1 1/2 pounds of minced and/or ground veal
4 pounds of minced and/or ground pork
2 cups of beef broth
3 cups of white wine
1 cup of currants
1 cup of chopped dates
1/4 teaspoon saffron
2 Tablespoons sugar
1 Tablespoon powdered ginger
salt to taste
5 eggs

  • In a large skillet or Dutch oven (the 'faire pot'), brown all the meat together. Add the broth and white wine and let in simmer over low heat for an hour or more ('tille it be enoughe').
  • Now add the dates and currants and cook for 15 minutes more. After adding the fruit, line two deep dish pie crusts with pastry. Remove the meat and fruit with a slotted spoon to a large ceramic dish and move away from the oven to cool.
  • Add another two cups of wine and a cup of broth and your seasonings to the liquid and bring just to a boil. At the same time, beat four eggs together. Dribble a few spoonfuls of the hot liquid slowly into the eggs while beating continuously.
  • Turn down your heat as low as possible and slowly pour the egg mixture into the simmering liquid while beating continuously. (These last procedures work best with two pairs of hands.) Keep stirring with a whisk until the liquid thickens well and remove from heat.
  • Spoon the meat and fruit mixture back into the thickened sauce and mix well to coat. Then spoon the filling into the pie shells, being sure to use all of the sauce.
  • Cover with a top crust of pastry and crimp the edges with your fingers. Beat up the last egg and brush it over the top of the crust. Use a sharp knife to cut a few small slits (for steam) in a decorative pattern in the crust.
  • Bake at 350o for thirty minutes. Remove from the oven and cool for at least 20 minutes. You can then serve the pies hot, or place them in the refrigerator to cool thoroughly.

Some Commentary

I became interested in period recipes for meat pies after learning to bake mincemeat pies from my great-aunt. She was born in 1876 and learned to cook in an era of woodstoves and no refrigeration. Her pies, made for the holidays, bore little resemblance to the modern mincemeat that is mainly candied fruit and perhaps a little suet. Their main ingredients were beef brisket, cooked and 'flaked' and chopped, and brandy, with some raisins and citron for flavor. There are quite a few meat pie recipes in the medieval and renaissance corpus. Most tend to have been a mix of meats that include birds (whole or in large pieces) and other types of game. I like the 'Pies of Parys' recipe because it seems more of a precursor of the later mincemeat - all the meat is chopped small and fruit and liquor are added. The liquor used is wine instead of brandy, but that makes sense for the period from which it comes.
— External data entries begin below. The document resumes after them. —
DFT results

formula  symmetry  system  theory  remark  result  experimental value
PtFeNi6  Fm-3m  +0.75% biaxial strain in the (001) plane  EAM (force field)  -  ΔE vs. the undeformed cell 0.643 meV atom⁻¹; average of the two in-plane principal stresses (tension taken as positive) 1.209 GPa  -
praseodymium hexaboride  Pm-3m  -  MACE-MPA-0 (machine-learned potential)  -  polycrystalline longitudinal sound velocity 8.198 km s⁻¹; transverse sound velocity vt of the polycrystalline aggregate 4.346 km s⁻¹; Debye temperature (elastic) 663.4 K  Debye temperature = 730 K
TiGeSi  Fdd2  -0.8% (001) biaxial strain  DFT (PBEsol)  -  mean atomic volume 14.5 Å³ per atom  -
NiPt3Co2  C2/m  -1% (001) biaxial strain  PET-OMat-S (machine-learned potential)  -  ΔE vs. the undeformed cell 2.645 meV atom⁻¹; average of the two in-plane principal stresses (tension taken as positive) -3.180 GPa  -
Al2Ga3InP6  P-4m2  -  PBE+D3(BJ)  -  average electron effective mass 0.34 m0  -
K2O6IBr  Cm  -  DFT (PBE)  doubtful: it includes the strain energy of another functional's geometry  ΔEf -0.67 eV atom⁻¹  -
YSc2In2N5  Imm2  +1% biaxial strain in the (001) plane  MACE-MPA-0 (machine-learned potential)  -  ΔE vs. the undeformed cell 3.119 meV atom⁻¹; average of the two in-plane principal stresses (tension taken as positive) 3.855 GPa  -
InTlAsBr  Fmmm  +2% equibiaxial strain in (100), other strain components zero  PET-OMat-S (machine-learned potential)  -  ΔE vs. the undeformed cell 2.983 meV atom⁻¹; average of the two in-plane principal stresses (tension taken as positive) 0.685 GPa  -
Ti4CdP4S  I4/mmm  external pressure of 8 GPa  TPSS  -  density of electronic states g(E) within roughly 0.2 eV on either side of the Fermi level 0.597 states/eV per atom  -
TaTiC2  R-3m  uniaxially strained by -1% along [0001]  DFT (PBEsol)  -  density of electronic states g(E) within roughly 0.2 eV on either side of the Fermi level 0.292 states/eV per atom; average Fermi velocity 6.739 10⁵ m/s; ΔE vs. the undeformed cell 1.503 meV atom⁻¹; uniaxial stress (+ tensile, − compressive) -4.678 GPa  -
Au3KS2  C2/m  -1.5% (001) biaxial strain  HSE06@PBE  -  calculated min. direct gap 2.091 eV  -
Sn2TiS3Se3  P3m1  +0.8% (0001) biaxial strain  PBE+D3(BJ)  doubtful: the gap is so narrow that the bands may be inverted  direction-averaged hole mass mh (harmonic mean) 0.711 m0  -
AgTlI2  I4/mcm  -  DFT (PBEsol)  -  mean atomic volume 31.9 Å³ per atom  volume = 33.30 Å³/atom (diffraction)
GaBNP  P3m1  -  PET-MAD-S 1.6+D3(BJ) (machine-learned potential)  -  Voigt–Reuss–Hill shear modulus 113.2 GPa; polycrystalline Young's modulus (Hill) 276.1 GPa; c11 347.2 GPa; c12 77.46 GPa; c13 49.83 GPa; c33 431.3 GPa  -
Co3Ir  Pm-3m  -  r2SCAN meta-GGA  doubtful  mean atomic volume 12.1 Å³ per atom  -
1T-hafnium diselenide  P-3m1  external pressure of 3 GPa  vdW-DF-cx  -  mean atomic volume 22.7 Å³ per atom  -
ScSbSe2Te  R3m  -  DFT-LDA  -  mean atomic volume 26.0 Å³ per atom  -
Na6MnTe4  P63mc  spins ferromagnetic  SCAN  -  magnetic moment 0.45 Bohr magnetons per atom  -
MgSnO2  P4/nmm  -  DFT (PBE)  without LO-TO splitting  highest Γ-point phonon frequency 540 1/cm  -
As2S3  C2/m  -  HSE06 hybrid DFT  -  calculated band gap Eg 1.39 eV  As2S3 (amorphous): optical gap = 2.34 eV (optical absorption)
ordered ZrTa0.5Nb0.5N2  Pmm2  -  optB88-vdW  -  density of electronic states g(E) within roughly 0.2 eV on either side of the Fermi level 0.335 states/eV per atom  -
Zn6SnO8  Fm-3m  -  SevenNet-l3i5 (machine-learned potential)  -  lowest zone-centre optic mode frequency (negative when imaginary) 31.19 1/cm  -
wurtzite boron phosphide  -  -  PET-OMAD-S (machine-learned potential)  -  c44 117.6 GPa; isotropic Poisson ratio (VRH) 0.170; Vickers hardness (empirical model) 20.77 GPa; polycrystalline longitudinal sound velocity 10.73 km s⁻¹; transverse sound velocity vt of the polycrystalline aggregate 6.769 km s⁻¹; Debye temperature (elastic) 981.0 K  BP (F-43m): Poisson's ratio = 0.15 (polycrystal, derived from nanoindentation modulus and X-ray bulk modulus); BP (sphalerite, F-43m): microindentation hardness = 32 GPa (100 g load), Debye temperature = 980 K (approximate, low-temperature form)
Mo2W3Ta  Amm2  +4.5% shear deformation between [100] and [001]  DFT (PBEsol)  -  density of electronic states g(E) within roughly 0.2 eV on either side of the Fermi level 0.445 states/eV per atom; ΔE vs. the undeformed cell 12.89 meV atom⁻¹; stress in shear 5.758 GPa  -
BiZnPd2  Fm-3m  -  DFT (PBEsol)  -  density of electronic states g(E) within roughly 0.2 eV on either side of the Fermi level 0.285 states/eV per atom; average Fermi velocity 7.904 10⁵ m/s; Voigt–Reuss–Hill shear modulus 10.71 GPa; polycrystalline Young's modulus (Hill) 31.24 GPa; c11 142.7 GPa; c12 118.3 GPa  -
WSTe  R3m  -  HSE06@PBE  -  calculated band gap Eg 0.89 eV  -
zirconium germanate  P21  -  SevenNet-l3i5 (machine-learned potential)  doubtful  Voigt–Reuss–Hill shear modulus 64.58 GPa; polycrystalline Young's modulus (Hill) 173.0 GPa; isotropic Poisson ratio (VRH) 0.340; polycrystalline longitudinal sound velocity 6.882 km s⁻¹; transverse sound velocity vt of the polycrystalline aggregate 3.393 km s⁻¹; Debye temperature (elastic) 506.3 K  -
GeSi3O8  C2  -2.25% biaxial strain in the (001) plane  DFT (PBEsol)  -  cell parameter a 6.947 angstrom; cell parameter along the b axis 6.944 angstrom; unit cell dimension c 6.990 angstrom; mass per unit volume 2.806 g/cm³; mean NN distance 1.634 angstrom; min. O–1NN distance 1.620 angstrom  -
Zr2PbBaO6  P4/mmm  -  SevenNet-l3i5 (machine-learned potential)  -  lowest zone-centre optic mode frequency (negative when imaginary) -108.1 1/cm  -
body-centered tetragonal indium  -  external pressure of 2 GPa  r2SCAN meta-GGA  -  density of electronic states g(E) within roughly 0.2 eV on either side of the Fermi level 0.413 states/eV per atom; average Fermi velocity 15.98 10⁵ m/s  -
PtNi2CuAl2  P4mm  -  DFT (PBE)  -  ρ0 × λ (∥ c) 13.05 10⁻¹⁶ Ω m²  -
ordered Mg0.5Zn0.5O  Cmmm  +1.6% equibiaxial strain in (001), other strain components zero  PBE+D3  -  lowest zone-centre optic mode frequency (negative when imaginary) 43.08 1/cm  -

I have used this recipe to pre-bake large numbers of pies to serve at SCA feasts. A pie of this size will serve good portions to eight to ten people (servings containing a quarter pound to a third of a pound of meat) - making it ideal to serve as a hearty meat course at a feast where you can very easily provide one pie per table. It works well because several people can each cook up two to four pies and bring them to the feast, thereby saving oven space at the event. When working on a feast budget, I usually stretch the meat by adding two to three chopped apples to each pie. This mix has an excellent and appealing flavor, but would probably not have been common in period since veal (a spring meat) and apples (a fall fruit) would not often have been eaten together. However, if you premise stored or dried apples saved through the winter, or pies made largely of pork, perhaps with beef instead of veal, the mix is not out of the question.

In this redaction, I have tried to keep closely to the original recipe, although I did add saffron for both flavor and color. I used a basic white jug wine, and used a mix of ground and chopped veal mixed with chopped pork. Modern cooks would probably add the seasonings to the filling while it simmered, but it seems to me quite clear that the period method was to add the seasonings to the liquid after the meat had been removed. No quantities are given for the spices, so I use proportions that I find yield a pleasing flavor.